[Lazarus] Howto work with wikiget and wikiconvert tools

Mon Jan 19 23:06:06 CET 2015

On Mon, 19 Jan 2015 19:11:39 +0100
Frieß <friess at gmx.at> wrote:

>[...]
> > I _feel_ that pagenames should be pure ASCII to avoid confusion, but I 
> > am not an expert on that.
> >
> It looks, the naming is allowed. See 
> http://en.wikipedia.org/wiki/Wikipedia:Naming_conventions_(technical_restrictions) 
> <http://en.wikipedia.org/wiki/Wikipedia:Naming_conventions_%28technical_restrictions%29>See 
> 'Title length' there. So the representation in the Filesystem must 
> handle this. Or the naming convention of the wikesite have a (internal) 
> rule, not to use UTF-8.

Of course the Wiki supports UTF-8 for page names.
The problem is that wikiget creates one file per page and so it needs
to map a wiki page name to a file name. The file name must also
work on all common file systems and version control systems.
For example the Wiki is case sensitive, file systems in general are not.
At the moment wikiget uses a simple mapping, that keeps English letters
and encodes the rest.

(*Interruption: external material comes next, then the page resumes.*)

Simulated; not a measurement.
{"formula": "C12H14CdN4O7S", "space_group": "Cc", "property": "relaxed structure and formation energy", "method": {"name": "r²SCAN+rVV10", "program": "dft", "known_error": "On molecular and organic crystals with hydrogen in our tests, none with a Hubbard U, it put 14 formation energies 0.1 eV per atom below their measured enthalpies, and made volumes 5% too small, on average. Its competing phases and elements may have used any of our builds. Put on one zero, their energies agreed within 0.13 meV per atom in nine of ten, but about one magnetic run in fifty ended in another state."}, "notes": ["The hull is built from a list of measured and predicted phases of these elements, in the same method. Most of those were relaxed by a learned potential and then loosely by DFT, which in a few left the potential's cell as it was.", "The formation energy leaves out zero-point energy, which matters with so much hydrogen.", "An organic compound can lie far above the hull and still keep, since its bonds change only over high barriers.", "The groups are judged by their atoms' distances, and leave out bonds to metals.", "A label such as C1 counts that element's sites, in the structure's order.", "The formation energy is relative to hcp Cd, graphite, O₂ molecules, N₂ molecules, H₂ molecules and orthorhombic S₈.", "Our list of phases has no other structure of this formula, so none was compared.", "The gap in r²SCAN+rVV10 is typically 20 to 30% too narrow, by our tests."], "values": {"formation_energy_eV_per_atom": -0.233, "energy_above_hull_meV_per_atom": 421, "cohesive_energy_eV_per_atom": 4.56, "band_gap_eV": 2.69, "gap_is_direct": true, "least_direct_gap_eV": 2.69, "density_g_per_cm3": 1.94, "volume_Å3_per_atom": 10.34, "magnetic_order": "none", "covalent_groups_of_non_metals_per_formula_unit": {"C12H12N2S": 1, "NO3": 2, "H2O": 1}, "dimensions_of_bonding": 1, "is_polar": true, "nearest_neighbours_Å": {"O–H": 0.98, "C–H": 1.08, "O–N": 1.23, "C–N": 1.33, "C–C": 1.39, "C–S": 1.81, "Cd–N": 2.3}, "neighbours": {"Cd": "2 N at 2.30 and 2.35 Å, 3 O (1 at 2.31, 1 at 2.33 and 1 at 2.36 Å) and 1 S at 2.67 Å [CdN₂O₃S octahedron, angles 76 to 107°]", "C1, C4, C5, C7 and C10": "1 H at 1.08 to 1.09 Å and 2 C at 1.39 to 1.40 Å (C–C–C 120°)", "C2, C3 and C11": "1 H at 1.08 to 1.09 Å, 1 N at 1.33 Å and 1 C at 1.39 Å (N–C–C 120 to 121°)", "C6 and C8": "2 H at 1.09 to 1.10 Å (109° apart), 1 C at 1.50 Å and 1 S at 1.81 to 1.84 Å (C–C–S 111 to 114°)", "C9": "1 N at 1.33 Å and 2 C at 1.39 and 1.50 Å", "C12": "3 C (1 at 1.39, 1 at 1.40 and 1 at 1.50 Å)", "O1, O2, O4 and O5": "1 N at 1.23 to 1.24 Å", "O3 and O6": "1 N at 1.29 Å and 1 Cd at 2.33 to 2.36 Å (N–O–Cd 113 to 116°)", "O7": "2 H at 0.98 Å (106° apart) and 1 Cd at 2.31 Å", "N1 and N3": "3 O at 1.23 to 1.29 Å", "N2 and N4": "2 C at 1.33 Å (119° apart) and 1 Cd at 2.30 to 2.35 Å", "H1 and H12": "1 O at 0.98 Å, facing 1 O at 1.77 to 1.79 Å (O–H···O 175 to 177°)", "H2, H3, H4, H5, H6, H7, H8, H9, H10, H11, H13 and H14": "1 C at 1.08 to 1.10 Å", "S": "2 C at 1.81 and 1.84 Å (100° apart) and 1 Cd at 2.67 Å"}, "lowest_mixture_of_other_formulas": [{"formula": "NH4HCO3", "space_group": "Pccn", "share_of_atoms": 0.449, "formation_energy_eV_per_atom": -0.965, "structure_is_from": "the Materials Project"}, {"formula": "NH4CH2O2N", "space_group": "Ibam", "share_of_atoms": 0.247, "formation_energy_eV_per_atom": -0.731, "structure_is_from": "the Materials Project"}, {"formula": "C", "share_of_atoms": 0.24}, {"formula": "CdS", "space_group": "P6_3mc", "share_of_atoms": 0.051, "formation_energy_eV_per_atom": -0.786, "structure_is_from": "the Materials Project"}, {"formula": "N2", "space_group": "P4_2/mnm", "share_of_atoms": 0.013, "formation_energy_eV_per_atom": -0.047, "structure_is_from": "the Materials Project"}], "energy_above_that_mixture_meV_per_atom": 421}, "structure": {"cell": {"a": 7.39, "b": 30.304, "c": 8.011, "beta": 115.97}, "sites": [["Cd", "4a", -0.0008, 0.1749, -0.0029], ["C", "4a", 0.0266, 0.4708, 0.1742], ["C", "4a", 0.0735, 0.3603, 0.4559], ["C", "4a", 0.1215, 0.2878, 0.5457], ["C", "4a", 0.1504, 0.4421, 0.7609], ["C", "4a", 0.2185, 0.4833, 0.2001], ["C", "4a", 0.2454, 0.1015, 0.8798], ["C", "4a", 0.2802, 0.4732, 0.7445], ["C", "4a", 0.3158, 0.0798, 0.2422], ["C", "4a", 0.3806, 0.1409, 0.9452], ["C", "4a", 0.3958, 0.0019, 0.1883], ["C", "4a", 0.43, 0.2134, 0.0368], ["C", "4a", 0.4567, 0.0457, 0.2313], ["O", "4a", 0.0335, 0.134, 0.3614], ["O", "4a", 0.1419, 0.3365, 0.9086], ["O", "4a", 0.1732, 0.1926, 0.3107], ["O", "4a", 0.2082, 0.1783, 0.5886], ["O", "4a", 0.2664, 0.3786, 0.1531], ["O", "4a", 0.308, 0.3074, 0.1814], ["O", "4a", 0.4893, 0.2491, 0.4936], ["N", "4a", 0.1372, 0.1675, 0.4234], ["N", "4a", 0.1913, 0.3248, 0.5047], ["N", "4a", 0.2371, 0.3418, 0.0773], ["N", "4a", 0.3118, 0.1779, 0.9871], ["H", "4a", 0.1038, 0.2698, 0.0663], ["H", "4a", 0.133, 0.3902, 0.4239], ["H", "4a", 0.131, 0.1071, 0.7375], ["H", "4a", 0.2003, 0.4084, 0.7995], ["H", "4a", 0.2185, 0.2591, 0.5863], ["H", "4a", 0.2444, 0.0076, 0.6645], ["H", "4a", 0.2401, 0.0689, 0.3252], ["H", "4a", 0.3171, 0.459, 0.1842], ["H", "4a", 0.3324, 0.0722, 0.8821], ["H", "4a", 0.3737, 0.2434, 0.0712], ["H", "4a", 0.394, 0.1107, 0.2996], ["H", "4a", 0.3766, 0.2292, 0.4244], ["H", "4a", 0.43, 0.4633, 0.7665], ["H", "4a", 0.4798, 0.0632, 0.64], ["S", "4a", 0.1064, 0.0903, 0.0135]], "relaxed_in": "r²SCAN+rVV10", "before_relaxation": {"source": "a measured one from the Crystallography Open Database", "space_group": "Cc", "cell": {"a": 7.429, "b": 30.728, "c": 8.143, "beta": 116.8}, "sites": [["Cd", "4a", 0, 0.1757, 0], ["C", "4a", 0.017, 0.4722, 0.1716], ["C", "4a", 0.0717, 0.359, 0.4544], ["C", "4a", 0.1224, 0.2879, 0.5469], ["C", "4a", 0.1506, 0.4429, 0.7614], ["C", "4a", 0.2109, 0.4833, 0.2027], ["C", "4a", 0.244, 0.103, 0.8798], ["C", "4a", 0.2772, 0.4744, 0.7484], ["C", "4a", 0.3166, 0.081, 0.2376], ["C", "4a", 0.3806, 0.142, 0.9459], ["C", "4a", 0.389, 0.0035, 0.1837], ["C", "4a", 0.4329, 0.2132, 0.04], ["C", "4a", 0.4552, 0.0464, 0.2285], ["O", "4a", 0.0403, 0.1345, 0.3583], ["O", "4a", 0.1506, 0.336, 0.9164], ["O", "4a", 0.17, 0.1934, 0.3081], ["O", "4a", 0.2241, 0.177, 0.5843], ["O", "4a", 0.2626, 0.3775, 0.1576], ["O", "4a", 0.3162, 0.3076, 0.1876], ["O", "4a", 0.4916, 0.2495, 0.4923], ["N", "4a", 0.1446, 0.1674, 0.4208], ["N", "4a", 0.1917, 0.3241, 0.5037], ["N", "4a", 0.2417, 0.3413, 0.0836], ["N", "4a", 0.3123, 0.1782, 0.9899], ["H", "4a", 0.0755, 0.2668, 0.0639], ["H", "4a", 0.1172, 0.3847, 0.4252], ["H", "4a", 0.1477, 0.1075, 0.7521], ["H", "4a", 0.1964, 0.4144, 0.7922], ["H", "4a", 0.2028, 0.2631, 0.5822], ["H", "4a", 0.2589, 0.004, 0.6619], ["H", "4a", 0.2635, 0.0716, 0.3211], ["H", "4a", 0.2958, 0.4624, 0.1927], ["H", "4a", 0.3242, 0.0776, 0.8853], ["H", "4a", 0.3882, 0.2388, 0.0709], ["H", "4a", 0.3928, 0.1075, 0.2865], ["H", "4a", 0.3955, 0.2338, 0.4409], ["H", "4a", 0.4077, 0.467, 0.7708], ["H", "4a", 0.4727, 0.0564, 0.6426], ["S", "4a", 0.107, 0.0922, 0.012]]}}, "measured": ["Measured at 85 K: a = 7.429 Å, b = 30.728 Å, c = 8.143 Å and β = 116.80° (Inorganic Chemistry, 2007; COD 4308185). The relaxed volume is 2.8% smaller. In the measured cell, the relaxed fractional coordinates put every atom but H within 0.14 Å of its measured place, and every H within 0.23 Å. A measured place of H is often rough, above all where it was found with X-rays, which hardly see H and put it too near the atom that it is bonded to."], "notes_on_the_results": {"notes": ["DFT reaches this structure both by itself and after a learned potential has taken the relaxation's first steps. No distortion of lower symmetry was looked for, except any that an order of spins or orbitals brings, so the crystal may be unstable against one.", "Through its 3 O and 1 S, Cd shares corners with 2 N. Through their 3 O, N1 and N3 each share a corner with 1 Cd. That count leaves out C.", "The strongest bonds, judged by their lengths, form chains, and the shortest contact between those is O–H at 1.77 Å. Between atoms other than H it is O–O at 2.74 Å.", "No moments survive from a start with parallel spins.", "The band gap is direct, at the zone-boundary point k = (0, 1, 0). The valence bands are as high at the zone-boundary point k = (0.5, 0.5, 0), to within 0.01 eV. Here k is in the reciprocal axes of the conventional cell."]}, "run_times": {"relaxation_and_ground_state": ["The learned potential PET-MAD, first guess at the structure, which DFT may not use (78 atoms): 75 s on 4 vCPUs (AMD EPYC).", "r²SCAN+rVV10 single point, 2 runs (78 atoms, 12 k-points, spin-polarised): 23 to 29 s each on 16 vCPUs (AMD EPYC).", "r²SCAN+rVV10 relaxation, 3 runs (78 atoms): from 45 s (60 k-points, 2 steps) to 53 s (12 k-points, 12 steps) on 16 vCPUs (AMD EPYC), summing to 2.4 min.", "r²SCAN+rVV10 single point with band energies, 2 runs (78 atoms, 12 k-points): 35 s (bands at 41 k-points) and 44 s (bands at 44 k-points) on 16 vCPUs (AMD EPYC).", "Together these used 79 vCPU-minutes."]}}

This makes debugging somewhat easier.
Unfortunately it can triple the length leading to too long file names.
An alternative would be UTF-7 (i.e. special characters like \ and /
encoded).
Functions WikiPageToFilename and WikiFilenameToPage.

The Wiki allows pretty long page names. This means very long page names need a special
treatment. For example using a md5sum. OTOH long page names are bad
style, so it is better to rename the wiki page.

Mattias